On April 2, The Nation reported that news stories out of Asia, citing leaked classified documents, showed that former Taiwan President Lee Teng-hui had established an illegal covert fund when he was in office and that several million dollars from it apparently were used to pay for a pro-Taiwan lobbying campaign in Washington mounted by Cassidy and Associates, a powerful lobbying firm. The clandestine account, according to the Asian media reports, underwrote the travels of Carl Ford, Jr., a former senior CIA analyst who was a consultant to the Cassidy and Associates effort. The Pacific Forum, the Honolulu-based armed of the Center for Strategic and International Studies, also received money–perhaps $100,000–from the slush fund, when James Kelly, a past National Security Council officer, headed the Forum. Forty-thousand dollars of that money, CSIS confirmed, was sent to Harvard to cover the costs of a fellowship for a former Japanese defense official. In May 2001, Bush appointed Ford to be assistant secretary of state for intelligence and research, and Kelly to be assistant secretary of state for East Asian and Pacific affairs. (For more details, see the “Capital Games” dispatch preceding this one, “Taiwangate?–Bush Appointees Linked to Secret Slush Funds.”)
On April 5, The Washington Post published a similar story, reporting that Taiwanese officials said the fund had paid $30,000 to John Bolton for research papers he wrote in the mid-1990s on how Taiwan could win readmission into the United Nations.

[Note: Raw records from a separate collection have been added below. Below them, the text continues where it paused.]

Estimates, from a fitted model

For each compound: ML-estimated band gap [eV]; ML-estimated Debye temperature θ_D [K]; ML-estimated formation enthalpy [eV/atom]
Sn0.92Ge0.08S2 | 2.30 230 -0.49
LiCoS2O8 | 3.07 470 -1.66
Mg2Ag2W3O12 | 3.25 320 -2.11
In2Y4Pb4S13 | 1.67 240 -1.35
CdCu0.8Ag1.2P2Te6 | 0.98 150 -0.11
RbCr3Se5 | 0.84 240 -0.87
Li2ZnGe2Se6 | 2.32 230 -0.73
orthorhombic Li2CdHf0.15Si0.85S4 (Pmn2_1) | 3.53 300 -1.17
EuV2YO8 | 3.16 420 -3.13
Ir2Sn3O3 | 0.87 280 -1.12
Cd0.56Zn0.44S0.5Se0.5 | 2.40 230 -0.83
Ca2NiWS6 | 0.92 290 -1.25
Pd0.134Rh0.536S2 | 1.00 360 -0.46
EuAg2SiS4 | 2.27 220 -1.05
LiNd6DySe11 | 1.84 240 -2.12
LuAlBr6 | 5.09 130 -1.76
ErNi2H7 | 1.90 440 -0.28
NaLiTe0.99S0.01 | 2.99 240 -1.14
Cr1.92Mo0.08S4Pb3O16 | 3.01 300 -1.66
monoclinic Hf1.9Sn0.1H3O2 (P2_1/c) | 3.32 400 -1.91
TeI0.8Cl0.2 | 1.11 130 -0.14
PdB2Se3F2 (P31m) | 1.67 190 -1.05
K2CoI4 | 2.78 120 -1.11
CaZn1.92Ni0.08Sb2 | 0.29 230 -0.52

At the ML-r2SCAN level, ScCrO4F [C2/m] shows a r2SCAN band gap without spin-orbit coupling of 2.6 eV.
At the ML-r2SCAN level, ZnIn2HfN4 [Pmn21] shows a r2SCAN band gap without spin-orbit coupling of 1.4 eV.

Neither the State Department nor the three State officials who reportedly received money from Lee’s slush fund have felt compelled to make a statement regarding the scandal. None of the officials would answer any questions from The Nation or the Post on the matter.
The day the Post story appeared, a reporter at the daily State Department briefing asked Philip Reeker, the deputy spokesman for the department, to comment on the Post’s article and the involvement of “State Department officials like John Bolton and Jim Kelly” in the slush fund.
“No, I don’t think I read the story,” Reeker said, “and I don’t think we would comment on things that involve people prior to their work at the State Department, their official capacity. So that is just not something we would have anything on.”